Disclaimer: I'm probably wrong about this, this is just how I believe "Neural style transfer" works. I never tried this out and there's probably a lot of problems with my explanation.

I believe that this is done using Restricted Boltzman Machines[1] trained with the stylised image.

Think of it as a network that receives an image on the input layer, sends it to one or more hidden layers with less nodes (like an auto-encoder), and then tries to reconstruct the image on the output nodes. This is like a lossy compressor-decompressor overfitted to the stylized image.

Now, just pass the real image as an input to your network and the output should be a stylized version of the input.

[1]http://deeplearning4j.org/restrictedboltzmannmachine

It's right that it needs additional information to distinguish style from content, but they get that from selected layers from established, pre-trained neural nets for image recognition. I don't entirely understand why it works myself, but it seems to.
From the way you described it, you could consider the pre-trained network to be the "missing image". It already has an idea of what images should look like so when it detects an object the "style" is what makes that object different than the stereotypical one it's already modeled.
Right. But it's more complicated than that, the choice of layer(s) to use matters a lot, and I have no idea why they do as they do. Seems it's a bit of dark magic to get it to work well - takes lot of aesthetic judgements too.

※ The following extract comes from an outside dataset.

# Machine-learning estimates

ML-r2SCAN+U predicts that trigonal CrSrSbO₆ [P312, #149] has a shear modulus G of 43 GPa.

Predictions of a model fitted to DFT for materials that may not exist

formula, symmetry, system, theory, defect formation energy [eV]
rhombohedral Cu3K2O2I, R-3m, "neutral O monovacancy, O-rich", ML-hybrid DFT (HSE06), 3.74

I think Alex J. Champandard's implementation is probably the best one out there right now. It has a ton of knobs to twist and is very fast.

I'm learning about ANNs at the moment, so I'm not really getting this but I'd like to.

Aside from the 'missing image' part, what is the fitness example here for training? How does the training process determine what a good image is given there aren't many (any?) examples of a source image -> picasso mapping?

You need a neural network that can understand the content and the style separately. It needs to interpret the content out of the frame and then make a new frame with that content but in a new style.